Baltimore County's tax rate would drop two cents and 220 new teaching positions would keep county class sizes constant even though county schools got only half the increase they sought under the $1.135 billion budget Executive Roger B. Hayden presented today.
In his county operating budget for the fiscal year that begins July 1, Hayden proposed only $10.6 million more spending in locally raised money, a meager 1.25 percent increase. County Council Chairman Douglas B. Riley noted that the increase falls below even the 2 percent cap on property tax revenues that county voters rejected as too restrictive in a referendum last November.
Despite the proposed cut of 2 cents off the current property tax rate of $2.895 per $100 of assessed value, the average county taxpayer would fork over $27 more under Hayden's proposal, due to assessment increases. On top of that, Hayden's plan also includes an average yearly increase of $16.63 on sewer service charges, and parking fine increases of $3 to $4 per ticket, depending on the violation. Hayden also proposed increasing the franchise fee Comcast Cable Television pays the county, to raise another $1.4 million.
County employees face no layoffs, but would get no across-the-board pay raises either in the coming fiscal year. Some would receive longevity increases.

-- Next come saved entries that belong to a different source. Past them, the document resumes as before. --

Computed values

* AlB2-type HfB2 (P6/mmm): r2SCAN, from the optical spectrum intraband plasma frequency 4.82 eV
* CsZnP (P-6m2): r2SCAN+rVV10 average volume per atom 27.7 Å³/atom
* MoW3Se4S4 (P-6m2): r2SCAN+D4 volumetric mass density 7.76 g/cm³, formation energy ΔEcp relative to the most competing phases 14 meV/atom
* NiSr3C6 (P63/m): r2SCAN meta-GGA volumetric mass density 3.32 g/cm³, formation energy ΔEcp relative to the most competing phases -12 meV/atom, cohesive energy of the solid 5.74 eV/atom
* WNb2K2O9 (P3m1): HSE06 hybrid DFT theoretical Eg (direct) 3.72 eV, theoretical E_gap with SO coupling 3.44 eV
* MoNbNaO6 (Cm): r2SCAN meta-GGA (remark: without LO-TO splitting) ω_max(Γ) 959 cm-1
* Mg2Zn3Se5 (R3m), start: r²SCAN: G0W0 from r2SCAN G0W0-corrected r2SCAN minimum direct band gap 3.03 eV, minimum direct gap minus fundamental gap from G0W0 on top of r2SCAN 0.00 eV
* Sn2SO4F2 (P2): r2SCAN+rVV10 volumetric mass density 4.53 g/cm³, cohesive energy of the solid 4.33 eV/atom
* CsAgCdSe2 (Cmme): r2SCAN meta-GGA optical dielectric constant calculated with r2SCAN 5.12
* NaSH (R3m): r2SCAN+rVV10 m*_DOS,e 0.58 m₀, m*e along the lightest axis 0.47 m₀, electron effective mass in the heaviest direction 0.85 m₀, energy separation to the next conduction band at the CBM 4.21 eV, hole density-of-states effective mass 5.16 m₀, smallest principal effective mass of holes 1.11 m₀
* HBO2 (P21): r2SCAN meta-GGA volumetric mass density 2.64 g/cm³, formation energy ΔEcp relative to the most competing phases 50 meV/atom, cohesive energy of the solid 5.51 eV/atom; vs expt.: HBO2 (metaborite, cubic, P-43n): density = 2.47 g/cm³
* NaLi3S2O8 (P-3): r2SCAN meta-GGA net spin moment 0.00 Bohr magnetons per atom
* Tl2IBr (Fm-3m): HSE06+D3 average volume per atom 33.0 Å³/atom
* Zn2Rb2AsP (P-6m2): r2SCAN meta-GGA volumetric mass density 4.14 g/cm³, formation energy ΔEcp relative to the most competing phases 7 meV/atom, cohesive energy of the solid 2.34 eV/atom
* Bi4SnCd3Na2 (Cm), no spin: r2SCAN meta-GGA ΔEf -0.16 eV/atom
* ReAlGe (P4/nmm): r2SCAN+rVV10 net spin moment 0.00 Bohr magnetons per atom
* Li8BaZn (R-3m): r2SCAN meta-GGA average volume per atom 24.3 Å³/atom
* Bi4Th3 (I-43d): r2SCAN meta-GGA net spin moment 0.00 Bohr magnetons per atom
* CaPd5 (P6/mmm): r2SCAN+rVV10 ΔEf -0.35 eV/atom
* Pd3S8 (R-3): r2SCAN, for the best-conducting or the mean polarisation (remark: above a zero of ε1 at 2.25 eV that is too damped to count) lowest plasmon energy for the most conductive or the average polarisation 21.16 eV
* AlH3 (Pm-3m): r2SCAN meta-GGA average volume per atom 9.7 Å³/atom; vs expt.: AlH3 (Pnnm): volume = 9.52 Å³/atom (293 K, diffraction)
* BaPtP (P-6m2): r2SCAN meta-GGA average volume per atom 24.2 Å³/atom
* Pt2CoCr (P4/mmm): GGA-PBE maximum local moment m_max 2.68 μ_B, Js 0.24 T, absolute value of the spin polarization at EF 91 %
* Nb7Sc (Im-3m): r2SCAN meta-GGA volumetric mass density 7.81 g/cm³, formation energy ΔEcp relative to the most competing phases 97 meV/atom, cohesive energy of the solid 6.03 eV/atom, electronic density of states at the Fermi level N(EF) 1.36 per eV per atom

The council members all expressed their admiration for Hayden's efforts, although Don Mason, D-7th, a Dundalk councilman who ran on a platform to cut government, repeated his belief that the tax rate should fall to $2.77 next year to neutralize assessment increases. Hayden did ask the council to keep the 4 percent cap on property tax assessments in place to minimize increases.
"I'm absolutely delighted," Riley said of the tight budget request. "I do not intend to nitpick my way through it" in his role as a budget cutter, he said. The council may cut but may not add to the executive's request.
Since the school board had requested a $51 million spending increase for next year, much of the cutting came from its request. Hayden's proposal grants the schools an increase of $25.4 million. Hayden, a former county school board president, said he did cut nine board administrative positions, while adding three new prekindergarten classes for disadvantaged children.
School Superintendent Robert Y. Dubel praised Hayden's budget despite the deep cuts in his large request, saying that education fared better than other county departments. Education would receive 42 percent of county spending next year, a slightly larger slice than the 41.3 percent it got this year.
The council has until June 1 to make any cuts and adopt a new tax rate. It will hold a public hearing on the budget April 23 at 7 p.m. at Loch Raven High School on Cowpens Avenue.